Developing critical thinking skills to understand the world on a daily basis is the mission of our session which aims to understand art through the prism of our values.


Previous sessions have identified the values of our school, but also confronted the values of the individuals who make up the class of 3e/2nde. Our values influence our reactions: the session on advertising showed this clearly. But when the question of art and the artist is raised, how do we react? Between openness and rejection, tolerance and intolerance, curiosity or indifference, the collective reflection starts again.



DAY #3 - "Values in art: can we separate the artist from their work?”


It is a thorny question to know where to place our values in front of a work of art: should we interpret the work in the light of our values? But in this case, we risk limiting our curiosity. If values are a compass to guide us in life, can they also guide us in art?


To reflect on this, three controversial artists are brought to light: Picasso's The Weeping Woman; Polanski's J'accuse and John Lennon's Imagine





Behind the artist, there is the weight of responsibility: Picasso and John Lennon committed domestic violence; Polanski committed sexual abuse. But behind the work, there is also the pleasure I can take in contemplating their works. Between the two, there is the question that we will ask ourselves throughout the session:


" Should we boycott them in the name of our values? - Who is them? The works? The artists? "


THE TRIAL OF THE ARTISTS


It is already a question of distinguishing the private sphere from the public sphere: Johnny Depp, Kanye West, Bertrand Cantat.

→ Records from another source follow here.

formula, symmetry, case, method, remark, result
Sr3AlP3, Cmce, "holmium atom occupying a strontium lattice site, Δμ at the growth limit of lowest defect ΔH_f", ML-r2SCAN+rVV10 with HSE06 band edges, further charges may be stable, defect formation energy at mid-gap 0.50 eV
RbK2AlP2, Ibam, Ba on Rb's site, "an ML model of the study of a defect (r2SCAN, against HSE06's band edges)", further charges may be stable, defect formation energy at mid-gap under the most favorable growth conditions 0.24 eV
La2GaAlO6, R-3, zinc atom occupying a lanthanum lattice site, "an ML model of the study of a defect (r2SCAN+rVV10, against HSE06's band edges, with one trapped carrier's self-interaction removed)", further charges may be stable, defect formation energy at mid-gap under the most favorable growth conditions 1.16 eV
AgZn2InS4, I-42m, "Ni on In's site, in the growth that favours it most", ML-r2SCAN with HSE06 band edges, further charges may be stable, defect formation energy at mid-gap 0.72 eV
ScNiBi, F-43m, "tellurium atom occupying a bismuth lattice site, Δμ at the growth limit of lowest defect ΔH_f", ML-r2SCAN with HSE06 band edges, further charges may be stable, defect formation energy at mid-gap 0.33 eV
GaAlP2, P-4m2, nickel interstitial defect, "an ML model of the study of a defect (r2SCAN, against HSE06's band edges)", further charges may be stable, defect formation energy at mid-gap under the most favorable growth conditions 1.69 eV
BaMgO2, Cmcm, "Cl on O's site, in the growth that favours it most", ML-r2SCAN with HSE06 band edges, further charges may be stable, defect formation energy at mid-gap 0.51 eV
BaMg4Au2O8, I4/mmm, "aluminum atom occupying a magnesium lattice site, Δμ at the growth limit of lowest defect ΔH_f", ML-r2SCAN with HSE06 band edges, further charges may be stable, defect formation energy at mid-gap 1.34 eV
molybdenum sulfoselenide, P-6m2, "rhenium atom occupying a molybdenum lattice site, Δμ at the growth limit of lowest defect ΔH_f", ML-r2SCAN+rVV10 with HSE06 band edges, further charges may be stable, defect formation energy at mid-gap 0.23 eV
double perovskite Ba2HoSbO6, -, "chromium atom occupying an antimony lattice site, Δμ at the growth limit of lowest defect ΔH_f", ML-r2SCAN with HSE06 band edges, further charges may be stable, defect formation energy at mid-gap 0.09 eV
SrLaAsSe, R3m, "rhenium atom occupying a strontium lattice site, Δμ at the growth limit of lowest defect ΔH_f", ML-r2SCAN+rVV10 with HSE06 band edges, further charges may be stable, defect formation energy at mid-gap 2.61 eV
zinc diphosphide, P21/c, magnesium interstitial defect, "an ML model of the study of a defect (r2SCAN, against HSE06's band edges)", further charges may be stable, defect formation energy at mid-gap under the most favorable growth conditions 2.41 eV
RbOCN, Pbcm, "interstitial O, in the growth that favours it most", ML-r2SCAN with HSE06 band edges, further charges may be stable, defect formation energy at mid-gap 2.76 eV
Ga3O3(PO4), R3m, "hydrogen interstitial defect, Δμ at the growth limit of lowest defect ΔH_f", ML-r2SCAN with HSE06 band edges, further charges may be stable, defect formation energy at mid-gap 0.48 eV
sodium lanthanum double tungstate, P2/c, "lanthanum antisite on the sodium site, Δμ at the growth limit of lowest defect ΔH_f", ML-r2SCAN with HSE06 band edges, further charges may be stable, defect formation energy at mid-gap -1.47 eV
Cu2Al2TeSe3, C2, "Si on Al's site, in the growth that favours it most", ML-r2SCAN with HSE06 band edges, further charges may be stable, defect formation energy at mid-gap 1.04 eV
BaCa7O8, Cm, O vacancy, "an ML model of the study of a defect (r2SCAN, against HSE06's band edges)", further charges may be stable, defect formation energy at mid-gap under the most favorable growth conditions -0.26 eV
AgNiSbS3, P212121, "Eu on Ag's site, in the growth that favours it most", ML-r2SCAN with HSE06 band edges, further charges may be stable, defect formation energy at mid-gap 1.12 eV
MgHgZn2S4, I-42m, "chlorine atom occupying a sulfur lattice site, Δμ at the growth limit of lowest defect ΔH_f", ML-r2SCAN with HSE06 band edges, further charges may be stable, defect formation energy at mid-gap 0.48 eV
AgHg2GaS4, I-4, "scandium atom occupying a sulfur lattice site, Δμ at the growth limit of lowest defect ΔH_f", ML-r2SCAN with HSE06 band edges, further charges may be stable, defect formation energy at mid-gap 2.62 eV
Ba2CaO3, P-3m1, cobalt interstitial defect, "an ML model of the study of a defect (r2SCAN, against HSE06's band edges)", further charges may be stable, defect formation energy at mid-gap under the most favorable growth conditions 1.52 eV
zinc pyrovanadate, C2/c, cobalt atom occupying a vanadium lattice site, "an ML model of the study of a defect (r2SCAN, against HSE06's band edges)", further charges may be stable, defect formation energy at mid-gap under the most favorable growth conditions 2.67 eV
Ca2BiInSe5, Cmc21, "bismuth vacancy, Δμ at the growth limit of lowest defect ΔH_f", ML-r2SCAN+rVV10 with HSE06 band edges, further charges may be stable, defect formation energy at mid-gap 1.04 eV
Sr3Ga3SbSi2O14, P321, "nitrogen atom occupying an oxygen lattice site, Δμ at the growth limit of lowest defect ΔH_f", ML-r2SCAN with HSE06 band edges, further charges may be stable, defect formation energy at mid-gap 3.10 eV
NaLuCd2Te4, Pm-3, cadmium vacancy, "an ML model of the study of a defect (r2SCAN, against HSE06's band edges)", further charges may be stable, defect formation energy at mid-gap under the most favorable growth conditions 0.55 eV
Na8PbO6, R-3, "cesium atom occupying a lead lattice site, Δμ at the growth limit of lowest defect ΔH_f", ML-r2SCAN with HSE06 band edges, further charges may be stable, defect formation energy at mid-gap 3.46 eV
BeCdSi2P4, I-4, "aluminum atom occupying a silicon lattice site, Δμ at the growth limit of lowest defect ΔH_f", ML-r2SCAN with HSE06 band edges, further charges may be stable, defect formation energy at mid-gap 0.21 eV
Cs9Al2GaAs6, I4/m, hydrogen interstitial defect, "an ML model of the study of a defect (r2SCAN+rVV10, against HSE06's band edges)", further charges may be stable, defect formation energy at mid-gap under the most favorable growth conditions 0.84 eV
tribarium silicate, I4/mcm, "lanthanum atom occupying a barium lattice site, Δμ at the growth limit of lowest defect ΔH_f", ML-r2SCAN with HSE06 band edges, further charges may be stable, defect formation energy at mid-gap -0.61 eV
FeSbSe, P21/c, "sulfur atom occupying a selenium lattice site, Δμ at the growth limit of lowest defect ΔH_f", ML-r2SCAN with HSE06 band edges, further charges may be stable, defect formation energy at mid-gap 0.18 eV
α-dipotassium ditelluride, -, "tellurium vacancy, Δμ at the growth limit of lowest defect ΔH_f", ML-r2SCAN+rVV10 with HSE06 band edges, further charges may be stable, defect formation energy at mid-gap 0.31 eV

An artist can be sentenced like any other citizen. Yet the artist is not just any citizen: they are a citizen who has an audience. The artist is heard, listened to and above all they inspire us, for better or for worse. Several cases present themselves to us and the matter suddenly becomes more complex:


  • Bertrand Cantat can disturb us with his double face because the artist publicly champions values that he does not respect in his private life.




  • Kayne West can make us indignant by the way he uses his public voice.




  • Johnny Depp's highly publicised trial may surprise us, for how can we distinguish between the man on trial and the actor who arouses passions?




To cut the Gordian knot, we acknowledge that these behaviours provoke reactions in us. As with advertising, we react according to our own values. And for artists, there is the question of responsibility. Justice intervenes to sort things out. The students were able to discuss this in the form of an objective and then subjective debate. On the one hand, there is the point of view of the justice system, on the other hand our deepest feelings on the question of whether an artist condemned by the justice system can still practice their art publicly.


*Objective debate: The right to artistic creation, the right of prescription and the presumption of innocence.


*Subjective debate "Should these people be highlighted?


Having mentioned these cases, let us then return to our values, which are reinforced by certain public figures who inspire us. And why only a public figure? There are people around us who inspire us even more. Isn't a parent the artist of his child? There is a nice subjective debate to be launched on this question.



TO GREAT MEN THE GRATEFUL NATION



However, values also aim to unite a group. And putting a face to a value is a powerful way to do this. Studying the fan community has given us undeniable proof of this. And on a larger scale, isn't it the same dynamic when we see that every nation has needed its heroes to feed its national narrative and create this unifying dynamic? Nothing better than a visit to the Pantheon to see this for yourself.



"So there are only good guys in the Pantheon? - Would you prefer an objective or a subjective debate?"


All of these topics inspired our students to write a piece of music celebrating our common values!